Whenever I hear a political speech praised as courageous, it makes me cringe because it is a code word for tredding into territory everyone knows you shouldn't. In politics, this can only mean trouble. So did Obama's speech take courage? To answer this, we have to know what he put at risk. And what his options were.
At this point in the campaign, he had no choice but to answer the charges made about Wright, stupid as they may be. They are stupid, not because what Wright says is true, but radical as some commentators have suggested-- Do Salon readers really think AIDs was introduced into the Black community as part of a government plot?-- but because the assumption that what our preachers preach has something to do with how we think or live our lives. Maybe among Irish Catholics...and maybe some fundamentalists...but not for the rest of America. So, the question was how he would answer the charges. Nor did he have the option of renouncing any link to Wright, since the man was virtually his surrogate father. Nor could he get into the trap set by the Right, of renouncing the significance of racism en route to distancing himself from some of Wright's most outrageous remarks.

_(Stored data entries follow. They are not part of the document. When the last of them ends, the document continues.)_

Ga 12.43 12.923 1.361
In 3.708 3.876 1.543
O 7.569 2.513 1.941
In 9.217 7.758 1.864
In 0.766 8.279 1.924
In 9.925 11.3 1.893
In 9.358 1.253 2.116
O 0.849 6.206 2.117
Ga 1.764 11.364 2.07
O 2.892 8.276 2.229
In 6.638 11.45 2.161
O 5.459 13.218 2.308
O 12.875 2.475 2.417
Ga 6.021 6.479 2.411
O 9.635 5.297 2.478
O 11.318 7.742 2.647
O 0.567 12.732 2.605
O 11.073 13.222 2.58
In 1.434 1.537 3.072
O 4.66 3.07 3.164
O 8.26 10.722 3.213
Ga 4.129 9.149 3.327
In 6.212 1.618 3.41
O 5.661 7.971 3.409
O 5.171 10.658 3.381
In 8.245 4.278 3.64
O 2.579 10.886 3.581
O 6.348 5.2 3.706
O 0.277 9.291 3.713
O 10.052 2.691 3.762
O 10.98 10.737 3.752
Ga 11.891 2.901 3.937
O 8.857 7.699 3.877
Ga 11.729 9.059 3.877
In 1.107 5.122 3.966
O 8.754 0.314 4.07
In 10.773 6.21 4.104
O 12.258 4.68 4.243
In 4.114 12.277 4.218
O 3.311 5.513 4.305
O 2.761 0.617 4.362
O 1.627 3.152 4.437
In 12.135 12.522 4.383
Ga 4.792 4.422 4.454
In 7.223 8.472 4.745
O 5.773 0.143 4.801
O 7.459 2.721 4.779
O 12.51 1.364 4.868
In 9.088 11.583 4.895
Ga 9.018 1.796 5.105
O 3.437 8.81 5.067
O 0.911 6.788 5.178
O 9.3 5.247 5.252
In 1.626 10.127 5.267
O 11.383 7.939 5.397
O 0.165 11.582 5.743
In 2.955 2.11 5.809
In 2.88 6.942 5.791
O 6.526 10.035 5.803
O 4.634 3.384 5.934
O 10.768 12.278 6.039
O 3.341 11.396 6.088
O 9.073 9.885 6.256
O 6.947 6.926 6.351
In 6.242 0.113 6.727
Ga 8.564 6.075 6.689
O 8.208 12.385 6.689
O 9.789 1.761 6.76
In 13.149 7.551 6.84
Ga 10.318 8.702 6.771
In 4.601 9.835 6.809
In 12.805 1.519 6.901
O 4.232 0.925 7.131
O 1.456 8.93 7.056
Ga 7.564 10.655 7.243
O 4.136 6.309 7.315
O 1.542 1.519 7.357
O 12.127 3.389 7.414
Ga 9.869 13.24 7.431
Ga 5.575 7.506 7.536
O 1.504 5.724 7.619
In 12.441 11.516 7.59
O 9.349 7.447 7.68
O 11.881 9.169 7.669
O 5.847 11.607 7.713
O 6.937 1.687 7.797
In 2.99 12.541 7.781
In 5.188 2.79 7.903
O 12.055 6.142 7.915
O 11.754 0.247 8.101
Ga 13.242 4.745 8.056
O 9.081 4.902 8.073
In 10.227 3.136 8.335
O 3.327 3.577 8.396
H 6.195 4.527 8.366
Ga 3.073 5.409 8.564
O 1.087 11.641 8.634
O 3.669 10.665 8.799
O 7.487 10 8.969
O 9.131 0.006 9.124
In 1.818 9.643 9.095
O 11.107 11.032 9.152
O 6.143 7.382 9.291
In 1.979 2.315 9.356
In 10.499 6.11 9.366
O 3.071 0.286 9.578
O 0.625 4.009 9.608
In 7.488 4.61 9.594
Ga 11.572 9.333 9.632
In 8.092 8.18 9.734
In 5.643 10.934 9.683
In 7.471 1.141 9.761
O 8.682 2.879 9.764
O 2.556 7.856 9.842
O 10.257 8.113 10.032
O 5.556 2.357 10.069
O 11.017 3.998 10.234
O 3.862 5.604 10.236
O 0.034 8.948 10.177
O 8.532 6.205 10.484
In 10.528 12.463 10.474
O 0.782 1.189 10.634
O 6.219 12.76 10.557
In 4.474 7.582 10.691
In 1.531 12.489 10.668
O 12.081 6.258 10.836
In 4.49 0.826 11.035
Ga 12.8 4.493 11.049
O 10.889 1.144 11.115
O 3.022 2.715 11.209
In 4.627 4.008 11.239
O 4.947 9.764 11.289
In 1.131 7.447 11.36
O 12.67 12.267 11.393
O 6.653 4.456 11.54
O 1.766 10.584 11.467
Ga 12.57 0.96 11.657
In 9.759 2.776 11.669
O 7.938 8.919 11.767
O 11.091 9.68 11.774
O 9.105 11.729 11.787
O 8.047 1.484 11.946
O 0.903 5.519 12.089
O 12.958 2.99 12.222
O 5.867 7.323 12.226
In 11.294 7.615 12.158
O 2.858 0.201 12.268
Ga 9.309 10.013 12.336
In 7.624 6.157 12.459
In 12.977 10.411 12.514
O 2.899 7.895 12.55
Ga 6.222 9.213 12.645
In 7.422 12.752 12.565
In 1.794 2.113 12.758
In 3.252 10.071 12.835
O 5.681 0.8 12.862
O 8.838 4.264 12.927
O 13.134 8.138 13.04
In 6.881 2.752 13.172
O 4.923 3.425 13.244

A periodic cell (Ga24HIn48O107, charge +1), relaxed in r2SCAN:
180
Lattice="13.2524 0 0 0 13.2524 0 0 0 13.2524" pbc="T T T"
O 4.766 3.223 0.017
O 9.832 6.732 0.035
O 13.162 0.911 0.159
O 6.653 10.894 0.175
O 10.483 2.211 0.55
Ga 12.256 2.667 0.641
O 11.989 4.602 0.594
Ga 0.547 5.248 0.639
Ga 10.176 4.983 0.716
O 4.832 9.059 0.75
O 11.777 11.38 0.707
In 4.07 0.238 0.794
Ga 3.778 7.515 0.828
O 9.416 9.575 0.882
O 1.12 10.171 0.88
O 1.76 3.901 0.959
O 3.324 11.598 1.004
O 7.366 6.771 1.205
Ga 12.474 12.932 1.319
O 4.478 5.927 1.424
O 8.382 12.728 1.351
O 2.704 1.607 1.515
In 3.717 3.897 1.619
In 9.941 11.329 1.83
In 9.161 7.733 1.865
In 0.695 8.329 1.912
O 7.526 2.514 1.953
Ga 1.796 11.395 2.041
In 9.337 1.262 2.099
O 0.767 6.251 2.125
In 6.552 11.467 2.182
O 2.82 8.282 2.265
O 12.897 2.458 2.374
O 9.646 5.357 2.427
Ga 5.986 6.542 2.379
O 5.334 13.187 2.437
O 11.075 13.228 2.529
O 11.308 7.78 2.591
O 0.58 12.724 2.622
In 1.418 1.546 3.203
O 4.609 3.076 3.279
O 5.562 8.015 3.366
Ga 4.047 9.187 3.361
O 8.046 10.654 3.388
In 6.215 1.65 3.488
In 8.225 4.313 3.549
O 2.671 10.885 3.543
O 10.039 2.696 3.703
O 6.324 5.246 3.652
O 0.184 9.448 3.668
O 10.835 10.781 3.739
Ga 11.638 9.12 3.819
O 5.302 10.582 3.779
Ga 11.873 2.897 3.861
O 8.678 7.734 3.866
In 1.092 5.15 3.951
In 10.837 6.204 4.031
O 8.699 0.395 4.088
O 12.265 4.658 4.195
O 3.258 5.594 4.348
In 4.101 12.382 4.251
In 12.094 12.543 4.347
In 7.135 8.949 4.447
O 1.627 3.209 4.544
Ga 4.774 4.533 4.451
O 2.753 0.703 4.555
O 12.546 1.379 4.808
O 7.468 2.819 4.811
O 5.774 0.197 4.907
In 9.027 11.725 4.902
Ga 9.023 1.892 5.13
O 0.715 6.882 5.066
O 3.356 8.863 5.138
O 9.4 5.178 5.16
In 1.544 10.217 5.223
O 11.193 8.001 5.311
O 0.154 11.703 5.736
In 2.655 6.992 5.848
In 3.066 2.336 5.902
O 4.799 3.59 6.011
O 10.73 12.267 6.045
O 8.688 9.93 6.146
O 3.205 11.54 6.129
O 6.13 8.718 6.342
H 6.404 5.037 6.466
O 6.857 5.887 6.591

Let's be clear. Talking about the legacy of racism is not new in American politics. Compare his remarks with Lyndon's Johnson's speeches or even Jack Kennedy and you will see very little difference in the words used or even in the analogies to problems faced by white Americans. The difference, of course, is the messenger. It is one thing for a white President introducing the civil rights act to describe the shameful history of slavery, segregation and racism and quite another for a Black candidate to do us...since he invites comparison with all those who have been targeted in the past. So doing this took some courage, even now, and referring to that hour on Sunday as the most segregated hour took personal knowledge honed from personal experience.
But to me, as a political speech, the speech was a failure. Addressing race as an issue is one thing. Addressing race a public problem that he could help to solve as President quite another. Had Obama actually taken a stand on any of the myriad civil rights concerns now before the nation and promised to address these...even as he addressed the parallel fears in the white community...this would have been a major speech. It might not have been called courageous, but it most certainly would have put civil rights (rather than race) on the agenda, forced Clinton and McCain to address these issues. Instead, he dealt with race the same way he has dealt with every other issue, with platitudes about unity, coming together...he could have talked about poverty or health inequalities or the disproportionate burden Blacks continue to bear for dying in foreign wars...So, yes, this was a talk about Obama and race. But it was not a talk that inserted race into the political campaign. It would have made the speech less a defense of Obama's loyalties than how government can move us beyond the racist legacies he decried.